Allowing our currency to float up and down is a vitally important stabilizer as economic conditions change. These academics who want to give up this independence are trading short term minor theoretical efficiencies at the expense of long term flexibility. Canada’s monetary policy needed to be dramatically different in the commodity boom of the last decade. Why on earth would we have allowed another country to set monetary policy during this unique time?

The ECB tries to set the best rate for the union as a whole, but it just ends up being a bad rate for everyone. In the process, real growth sucks wind. Have a look at this chart of real GDP growth since the 2008 credit crisis.

It’s no wonder European stocks are performing so terribly. The actual amount of real wealth being created is lagging the US dramatically.


When Bernanke introduced his 2nd and 3rd QE programs there were plenty of skeptics who claimed he was pushing on a string. You may argue it will all end in disaster, but that attitude didn’t help as stocks rocketed higher. As traders our job is not to figure out what should happen, but what will happen.

The current ECB quantitative easing program is every bit as overwhelming as Bernanke’s program.

The constant bickering about monetary policy amongst EU members has certainly lessened QE’s effect, but if the Central Bank keeps buying assets, eventually it kicks in. Many market pundits believe Central Banks have hit the wall where their policies have no effect. Although I will concede it becomes increasingly more difficult as more and more debt keeps piling on, I don’t buy the idea Central Banks cannot effect asset prices.

These same arguments sprung up with Bernanke’s QE2 and QE3. Yet as Bernanke kept writing the blue tickets, it eventually worked.

As long as Draghi doesn’t back down, these aggressive monetary policies will kick in. Investors that are betting on Europe’s demise will find themselves cursing the ECB.

For too long the EU has engaged in policies that were akin to shooting themselves in the foot. This monetary union has created a monetary mess. The folly of having one rate for the entire European Union has created a less than optimal interest rate policy for almost every EU member.

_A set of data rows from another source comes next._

Learned estimates of DFT results (not simulated directly)

## NiSe2O7 [P21], (301) surface
ML-r2SCAN+U results
mean tensile surface stress (τ$_{11}$ + τ$_{22}$)/2: 0.3 N/m

## HfTa$_5$Mn$_6$ [Cmmm], (100) surface plane
ML-r2SCAN meta-GGA results
mean tensile surface stress (τ$_{11}$ + τ$_{22}$)/2: 2.7 N/m

## Nb2Ir [P-31m], (0001) surface
ML-r2SCAN meta-GGA results
mean tensile surface stress (τ$_{11}$ + τ$_{22}$)/2: 2.6 N/m

## Ta$_2$P [P4$_2$/mnm], (212) surface plane
ML-r2SCAN meta-GGA results
mean tensile surface stress (τ$_{11}$ + τ$_{22}$)/2: 2.6 N/m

Learned estimates of DFT results for known or invented materials (not first-principles results).

Calculations on Sr8Nb16Zn3Rh4Au9 (space group C2/m) with ML-r2SCAN yield a predicted bandgap energy of 0.00 eV.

Estimates, from a fitted model

# ML-estimated elastic modulus [GPa]; ML-estimated room-temperature thermal conductivity [W/(m K)]; ML-estimated volume per atom [Å³/atom]; ML-estimated formation energy [eV/atom]; ML-estimated Debye temperature [kelvin]
Ge<sub>2</sub>Er<sub>2</sub>Sr: 101, 4.00, 26.0, -0.83, 269
V<sub>2</sub>Ti<sub>2</sub>Si<sub>3</sub>N: 323, 8.9, 12.59, -0.91, 661
YB<sub>0.76</sub>Rh<sub>3</sub>C<sub>0.24</sub>: 208, 18.9, 14.32, -0.71, 359
erbium disilicide (P6<sub>2</sub>22): 120, 25.3, 17.76, -0.57, 351
Li<sub>1.36</sub>Ni<sub>0.79</sub>N<sub>0.99</sub>O<sub>0.01</sub>: 107, 9.2, 11.15, -0.40, 465
FeOH: 101, 4.53, 8.75, -1.02, 457
Ti<sub>0.79</sub>C<sub>0.21</sub>N: 434, 28.4, 9.34, -1.42, 840
Mg<sub>3</sub>Hf<sub>2</sub>S<sub>7</sub>: 83, 1.77, 20.9, -1.74, 313
cadmium sulphite: 55, 1.87, 13.75, -1.43, 288
C<sub>16</sub>H<sub>9</sub>N<sub>3</sub>O<sub>2</sub>: 18.7, 3.83, 10.13, 0.01, 314
Nb<sub>7.62</sub>Co<sub>5.38</sub>: 219, 10.3, 14.88, -0.12, 374
BiTi<sub>2</sub>C: 169, 19.0, 15.83, -0.68, 344
Ti<sub>5</sub>Ca<sub>4</sub>Ge<sub>4</sub>O<sub>22</sub>: 149, 3.12, 12.03, -2.92, 512
Ta<sub>0.95</sub>Nb<sub>0.05</sub>C<sub>0.994</sub>: 513, 51, 10.99, -0.74, 599
Rh<sub>9</sub>Sn<sub>12</sub>Ga<sub>2</sub>Sm: 153, 11.5, 19.22, -0.55, 297
Be<sub>12</sub>O: 291, 63, 8.07, -0.30, 1155
ZrZnFe2Sb2: 125, 4.35, 18.33, -0.39, 303
Sc<sub>0.4669</sub>Gd<sub>0.667</sub>Yb<sub>0.2001</sub>Er<sub>0.667</sub>C<sub>2</sub>O<sub>7</sub>: 126, 2.66, 12.25, -2.73, 434
W<sub>0.5</sub>Ni<sub>0.5</sub>: 329, 41.1, 13.19, -0.04, 401
Ir<sub>0.91</sub>O<sub>0.25</sub>Se<sub>1.75</sub> (Pa-3): 130, 3.49, 17.94, -0.41, 253
Ba<sub>0.42</sub>Ni<sub>4</sub>Sb<sub>9.7</sub>Si<sub>2.3</sub>: 112, 12.7, 21.8, -0.27, 276
Ti<sub>0.96</sub>Hf<sub>0.04</sub>N: 461, 54, 9.71, -1.79, 806
Nb<sub>0.7</sub>Mn<sub>2.3</sub>: 212, 10.0, 13.48, -0.12, 409
Co<sub>0.97</sub>Rh<sub>0.03</sub>: 209, 118, 11.18, -0.01, 446
Ti<sub>2</sub>Yb<sub>1.91</sub>Sc<sub>0.09</sub>O<sub>7</sub>: 262, 2.47, 11.45, -3.57, 534
Ti<sub>0.03</sub>V<sub>0.97</sub>C<sub>0.88</sub>: 428, 28.1, 9.54, -0.56, 885
Ta<sub>6</sub>BGeC<sub>4</sub>: 377, 19.6, 12.12, -0.65, 451
Al7C3: 221, 18.0, 12.52, -0.16, 748
H2P8C9O: 21.1, 5.9, 15.57, 0.25, 270
Pd0.9Ag0.1O2: 128, 11.1, 11.39, -0.39, 361
Bi0.7Sb1.3Te3: 49.3, 1.20, 32.4, -0.13, 165
Mn<sub>0.05</sub>Ta<sub>0.95</sub>N: 421, 25.1, 10.95, -1.15, 438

But we have hit the tipping point where instead of trying to balance the needs of all members, Draghi has gone balls to the wall all in. This new rate is low enough for absolutely everyone.

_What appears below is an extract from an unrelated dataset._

Learned estimates of DFT results for possibly hypothetical materials:

ML-HSE06 predicts that a N-for-S substitution in BiRhS [P2_13] (remark: further charges may be stable) has a charge-state transition level (0/-) referenced to the VBM of 0.51 eV.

Have a look at the Wu-Xia shadow rate for Europe:

The European shadow rate is at a stunning negative 4.5%! Even in the depths of Bernanke’s QE3 program the US only reached negative 3%. This is an unprecedented amount of monetary stimulus being applied to the European economy.

Most market pundits claim it won’t do any good. Europe is too far gone they say. Well, I disagree. I saw an article the other day about a European homeowner whose outstanding mortgage balance went down, not because he had paid some off, but because he was enjoying a negative interest rate. Even a German will have trouble not taking out a loan and buying a house in that sort of environment. Yeah, yeah, I know - the credit creation mechanism is not functioning properly because European banks are such a mess and will not lend. I get it. But so does everyone else. That pessimism is built into the price.

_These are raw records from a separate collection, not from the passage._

Q: What does ML-r²SCAN give for a neutral Al monovacancy in Al3CuLa2 (space group P6/mmm) (Al-rich)?
A: The defect formation energy is 2.0 eV.

Task: estimate the ML-r²SCAN result for a neutral vanadium monovacancy in VCo4MnO8 (space group R3m) (V-rich).
Answer: defect formation energy 6.6 eV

Estimates, from a fitted model

Columns: ML-estimated bulk modulus B [gigapascals]; ML-estimated Debye temperature θ_D [K]; ML-estimated formation enthalpy [eV per atom]; ML-estimated volume per atom [Å³]; ML-estimated highest phonon frequency [cm⁻¹]
Hf6W7Sn16: 132 252 -0.19 20 231
Cr2SeN: 120 382 -0.59 12.7 564
BaYbPrAl2Se7: 44.6 215 -1.75 27 370
K0.06Cs0.94: 2.12 41.9 -0.09 109 146
Ti0.99V0.01O2: 211 755 -3.26 10.7 820
Fe0.2Co0.8Se1.92: 94 326 -0.40 17.2 287
Cs0.95Er0.05B3: 58 378 -0.09 16.8 1337
BaAs12Ru4: 128 350 -0.47 18.6 304
Ni0.85Rh0.15: 192 431 -0.02 11.4 289
Zn2C: 142 506 0.15 11.8 438
SbSe2: 29.6 172 -0.21 27 254
CsAg3(RhO3)2: 67 198 -0.72 15.9 677
HfAu0.8Al1.2: 146 287 -0.64 17.8 363
DyCuAs: 90 314 -0.95 18.8 213
Al0.7In0.3PO4: 51 488 -2.77 12.7 1234
TbBi2W2ClO10: 71 280 -2.20 15.2 909
LiPtH3: 60 287 -0.32 8.8 1675
CsTiIn3H4N6: 67 347 -0.36 13.5 2035
SrFeNbO4F2 (P21/c): 89 398 -2.94 13.2 876
LuSe4P: 33.5 184 -0.93 26 446
Cd0.2Er0.024F2.8: 9.8 179 -0.74 15.4 964
MgAl2Se4: 44.3 265 -1.24 24 432
SiAg6O5: 77 197 -0.87 14.5 827
BiSe2 (bismuth diselenide): 34.5 150 -0.26 27 252
RhAgSe2: 79 185 -0.35 19.8 231
Tl2Se3: 22.2 125 -0.23 28 221
V4P6O: 159 580 -0.91 13.5 524
TiW2O8: 79 336 -2.46 16.6 1040
Pb0.84Ag0.16Se: 49.1 157 -0.43 27 131
Ag2Mo4O13: 61 272 -1.66 13.5 980
CoCuS2: 98 333 -0.46 16.1 408
NbW: 238 318 -0.07 16.7 239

Where will the surprise come from? It won’t be from Europe continuing to lag. I think Europe has underperformed for 18 years and offers decent value against an over priced American market. When you combine that cheapness with an aggressive Central Bank and a general disbelief monetary policy will ever again work, I think you have the recipe for a great long trade. If you are really bearish on the US, this is a great spread trade. Or if you just want to bet outright long, then I think Europe is worth a punt.

I know few investors are bullish on Europe. The idea quantitative easing has become powerless is now consensus. It is ironic because two years ago Central Banks could do no wrong. I am not judging the “correctness” of their actions, but I do believe Central Banks can still effect prices. This sort of doubt occurred in the US during various QE programs, and it eventually resolved to the upside. I expect the same to happen in Europe.